My SV’s mother passed away last Saturday. He was devastated, naturally, and I will be immensely grateful if the readers could present Al-Fatihah to the deceased. Al- Fatihah. He is still in Istanbul, and I for one will never know when we will have a meeting again. But I trust him when he said that everything will be all right and we will able to catch up with all the works. Don’t worry Sir, you will meet her again, sooner or later.
I haven’t updated this little neglected blog for a while, in which it is uncharacterised. In a way, I think, I'm dead too. I was planning to bury myself, and waited until the ghastly hurt of the funeral is over before I manage to summon all the power of self-will and continue on living. Yes, that dramatic, I could never enunciate it more profoundly. As my friend put it conveniently, it is a small kiamat. It has destroyed everything that I hold dearly, especially the faith. It was a hideous nightmare, and I will be lying if I tell the readers if it is over. It is nearly over, and I think it will never be over if I couldn’t draw the will to fight through an unbelievable means.

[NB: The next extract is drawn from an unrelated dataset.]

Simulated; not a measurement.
{"formula": "BaZnF4", "space_group": "Cmc2_1", "property": "shifts of the vibrations at Γ with pressure", "method": {"name": "harmonic modes at Γ, from force constants by perturbation theory in r²SCAN, in cells with 2% less and more volume, with the shape and atoms relaxed", "program": "The DFT code, with our own scripts for the modes and their slopes", "known_error": "In our tests on 14 insulators without moments, half of 62 measured slopes, all under 10 cm⁻¹ per GPa, were met within 0.4, and nine in ten within 1.1."}, "notes": ["A Grüneisen parameter is −d ln ν/d ln V, and a slope is that times the frequency over the bulk modulus, both at zero pressure and 0 K.", "In our tests, two codes' Grüneisen parameters differed by up to 0.15 for lines above 170 cm⁻¹, and mostly by up to 0.4 for those from 90 to 150, and none under 90 was compared. For a line near 90 cm⁻¹ that pressure softens fast, they were −5.9 and −4.4.", "Polar modes are taken at their transverse frequencies.", "The remaining notes are on the crystal's structure and ground state.", "The gap of a halide in r²SCAN is typically 25 to 35% too narrow, by our tests."], "structure": {"cell": {"a": 4.212, "b": 14.497, "c": 5.823}, "sites": [["Ba", "4a", 0, 0.1463, 0], ["Zn", "4a", 0, 0.4122, 0.0375], ["F", "4a", 0, 0.0777, 0.5483], ["F", "4a", 0, 0.3012, 0.2394], ["F", "4a", 0, 0.3312, 0.767], ["F", "4a", 0, 0.4718, 0.3615]], "relaxed_in": "r²SCAN", "starting_structure": "a measured one from the Crystallography Open Database"}, "values": {"highest_mode_slope_cm-1_per_GPa": 11.0, "highest_mode_gruneisen_parameter": 1.31, "least_gruneisen_parameter_of_modes_from_50_cm-1": 0.07, "modes": [{"frequency_cm-1": 53, "symmetry": "B2", "allowed_in": "Raman and infrared", "gruneisen_parameter": 3.5, "slope_cm-1_per_GPa": 3.3, "kinetic_energy_and_motion": "Ba 60%, F 30%"}, {"frequency_cm-1": 71, "symmetry": "A1", "allowed_in": "Raman and infrared", "gruneisen_parameter": 1.1, "slope_cm-1_per_GPa": 1.3, "kinetic_energy_and_motion": "Ba 83%"}, {"frequency_cm-1": 77, "symmetry": "A2", "allowed_in": "Raman", "gruneisen_parameter": 1.0, "slope_cm-1_per_GPa": 1.3, "kinetic_energy_and_motion": "Ba 66%, Zn 26%"}, {"frequency_cm-1": 87, "symmetry": "B2", "allowed_in": "Raman and infrared", "gruneisen_parameter": 1.0, "slope_cm-1_per_GPa": 1.5, "kinetic_energy_and_motion": "F 44%, Ba 31%, Zn 24%"}, {"frequency_cm-1": 93, "symmetry": "A1", "allowed_in": "Raman and infrared", "gruneisen_parameter": 1.4, "slope_cm-1_per_GPa": 2.2, "kinetic_energy_and_motion": "F 66%, Ba 18%, Zn 15%"}, {"frequency_cm-1": 112, "symmetry": "B1", "allowed_in": "Raman and infrared", "gruneisen_parameter": 0.8, "slope_cm-1_per_GPa": 1.5, "kinetic_energy_and_motion": "Zn 53%, Ba 36%"}, {"frequency_cm-1": 114, "symmetry": "A2", "allowed_in": "Raman", "gruneisen_parameter": 0.2, "slope_cm-1_per_GPa": 0.5, "kinetic_energy_and_motion": "Zn 68%, Ba 28%"}, {"frequency_cm-1": 136, "symmetry": "A1", "allowed_in": "Raman and infrared", "gruneisen_parameter": 0.8, "slope_cm-1_per_GPa": 1.8, "kinetic_energy_and_motion": "F 42%, Zn 31%, Ba 28%"}, {"frequency_cm-1": 144, "symmetry": "B2", "allowed_in": "Raman and infrared", "gruneisen_parameter": 0.8, "slope_cm-1_per_GPa": 2.0, "kinetic_energy_and_motion": "F 50%, Ba 43%"}, {"frequency_cm-1": 161, "symmetry": "A1", "allowed_in": "Raman and infrared", "gruneisen_parameter": 1.0, "slope_cm-1_per_GPa": 2.7, "kinetic_energy_and_motion": "F 96%"}, {"frequency_cm-1": 167, "symmetry": "B2", "allowed_in": "Raman and infrared", "gruneisen_parameter": 1.6, "slope_cm-1_per_GPa": 4.6, "kinetic_energy_and_motion": "F 76%, Zn 21%"}, {"frequency_cm-1": 169, "symmetry": "B1", "allowed_in": "Raman and infrared", "gruneisen_parameter": 0.3, "slope_cm-1_per_GPa": 0.8, "kinetic_energy_and_motion": "F 77%, Zn 21%"}, {"frequency_cm-1": 180, "symmetry": "A1", "allowed_in": "Raman and infrared", "gruneisen_parameter": 1.25, "slope_cm-1_per_GPa": 3.9, "kinetic_energy_and_motion": "F 92%"}, {"frequency_cm-1": 183, "symmetry": "B2", "allowed_in": "Raman and infrared", "gruneisen_parameter": 1.27, "slope_cm-1_per_GPa": 4.0, "kinetic_energy_and_motion": "F 85%"}, {"frequency_cm-1": 183, "symmetry": "A2", "allowed_in": "Raman", "gruneisen_parameter": 0.48, "slope_cm-1_per_GPa": 1.5, "kinetic_energy_and_motion": "F 98%"}, {"frequency_cm-1": 192, "symmetry": "A1", "allowed_in": "Raman and infrared", "gruneisen_parameter": 0.54, "slope_cm-1_per_GPa": 1.8, "kinetic_energy_and_motion": "F 69%, Zn 26%"}, {"frequency_cm-1": 199, "symmetry": "B1", "allowed_in": "Raman and infrared", "gruneisen_parameter": 0.9, "slope_cm-1_per_GPa": 3.1, "kinetic_energy_and_motion": "F 88%"}, {"frequency_cm-1": 203, "symmetry": "A2", "allowed_in": "Raman", "gruneisen_parameter": 0.67, "slope_cm-1_per_GPa": 2.4, "kinetic_energy_and_motion": "F 99%"}, {"frequency_cm-1": 224, "symmetry": "B2", "allowed_in": "Raman and infrared", "gruneisen_parameter": 0.12, "slope_cm-1_per_GPa": 0.5, "kinetic_energy_and_motion": "F 68%, Zn 32%"}, {"frequency_cm-1": 241, "symmetry": "A1", "allowed_in": "Raman and infrared", "gruneisen_parameter": 0.72, "slope_cm-1_per_GPa": 3.0, "kinetic_energy_and_motion": "F 50%, Zn 40%"}, {"frequency_cm-1": 242, "symmetry": "B2", "allowed_in": "Raman and infrared", "gruneisen_parameter": 0.07, "slope_cm-1_per_GPa": 0.3, "kinetic_energy_and_motion": "F 72%, Zn 24%"}, {"frequency_cm-1": 245, "symmetry": "A2", "allowed_in": "Raman", "gruneisen_parameter": 2.06, "slope_cm-1_per_GPa": 8.8, "kinetic_energy_and_motion": "F 93%"}, {"frequency_cm-1": 254, "symmetry": "B1", "allowed_in": "Raman and infrared", "gruneisen_parameter": 1.98, "slope_cm-1_per_GPa": 8.7, "kinetic_energy_and_motion": "F 98%"}, {"frequency_cm-1": 278, "symmetry": "A1", "allowed_in": "Raman and infrared", "gruneisen_parameter": 1.25, "slope_cm-1_per_GPa": 6.0, "kinetic_energy_and_motion": "F 81%, Zn 19%"}, {"frequency_cm-1": 293, "symmetry": "A1", "allowed_in": "Raman and infrared", "gruneisen_parameter": 1.41, "slope_cm-1_per_GPa": 7.2, "kinetic_energy_and_motion": "F 94%; stretches Zn–F"}, {"frequency_cm-1": 310, "symmetry": "B2", "allowed_in": "Raman and infrared", "gruneisen_parameter": 1.39, "slope_cm-1_per_GPa": 7.5, "kinetic_energy_and_motion": "F 86%"}, {"frequency_cm-1": 324, "symmetry": "A2", "allowed_in": "Raman", "gruneisen_parameter": 0.89, "slope_cm-1_per_GPa": 5.0, "kinetic_energy_and_motion": "F 97%; stretches Zn–F"}, {"frequency_cm-1": 339, "symmetry": "B1", "allowed_in": "Raman and infrared", "gruneisen_parameter": 0.8, "slope_cm-1_per_GPa": 4.7, "kinetic_energy_and_motion": "F 98%; stretches Zn–F"}, {"frequency_cm-1": 367, "symmetry": "B2", "allowed_in": "Raman and infrared", "gruneisen_parameter": 1.66, "slope_cm-1_per_GPa": 10.6, "kinetic_energy_and_motion": "F 75%, Zn 24%; stretches Zn–F"}, {"frequency_cm-1": 408, "symmetry": "B2", "allowed_in": "Raman and infrared", "gruneisen_parameter": 1.32, "slope_cm-1_per_GPa": 9.3, "kinetic_energy_and_motion": "F 89%; stretches Zn–F"}, {"frequency_cm-1": 429, "symmetry": "A1", "allowed_in": "Raman and infrared", "gruneisen_parameter": 1.22, "slope_cm-1_per_GPa": 9.1, "kinetic_energy_and_motion": "F 88%; stretches Zn–F"}, {"frequency_cm-1": 443, "symmetry": "A1", "allowed_in": "Raman and infrared", "gruneisen_parameter": 1.51, "slope_cm-1_per_GPa": 11.6, "kinetic_energy_and_motion": "F 86%; stretches Zn–F"}, {"frequency_cm-1": 485, "symmetry": "B2", "allowed_in": "Raman and infrared", "gruneisen_parameter": 1.31, "slope_cm-1_per_GPa": 11.0, "kinetic_energy_and_motion": "F 97%; stretches Zn–F"}], "bulk_modulus_GPa": 58, "percent_change_of_axes_for_1_percent_of_volume": {"a": 0.04, "b": 0.53, "c": 0.42}}, "ground_state": {"method": "r²SCAN", "program": "dft", "energy_above_hull_meV_per_atom": 2, "magnetic_order": "none"}, "notes_on_the_results": {"notes": ["A separate calculation of its harmonic spectrum, by frozen waves, found no imaginary mode at its own wavevectors."]}, "run_times": {"this_property": ["r²SCAN relaxation in a fixed cell, 6 runs (12 atoms, 216 k-points): from 12 s (4 steps) to 16 s (5 steps) on 16 vCPUs (AMD EPYC), summing to 83 s.", "r²SCAN DFPT Γ-point phonons with their ground state, 3 runs (12 atoms, 48 k-points): 20 to 23 s each on 16 vCPUs (AMD EPYC), summing to 64 s.", "Together these used 39 vCPU-minutes."]}}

I am watching Hitman Reborn introduced by a lovely friend, in which again, it is so uncharacterised of me. I prefer dramas, the real living people act and show emotions: love, hurt, ego, pride, jealousy. Thus, it is safe to say that this is the first anime that I watch seriously, with patience and endurance. I’m famous with my short attention span, where I try to cure it for many years, but eventually come to the term that I am born like that.
What is so special about this anime? Since this is the first time I involve with this world, it is more than a little unfair to compare and contrast it with other anime shows. What I can say is: even though it is hedonic, I think, the show has restored my faith, my belief, my hope. The revivals of the willpower, the inner strength and the fortitude are amazingly the results of watching this show. My dear readers, as you know, there are billions paths towards Allah swt, and Alhamdulillah, instead of feeling guilty after watching it like other shows, I feel quietly rejuvenate. The past events are the trials and kifarah, I'm reflecting and repenting.
Resolution, is everything. And the rings will never be brightly flamed if the resolution is at its worse, weak and shallow. Go with the unfaltering and unwavering faith, Nur. Draw the strength from Tsuna, the No-Good Tsuna who has miraculously changed into the best fighter. Majecticly incredible.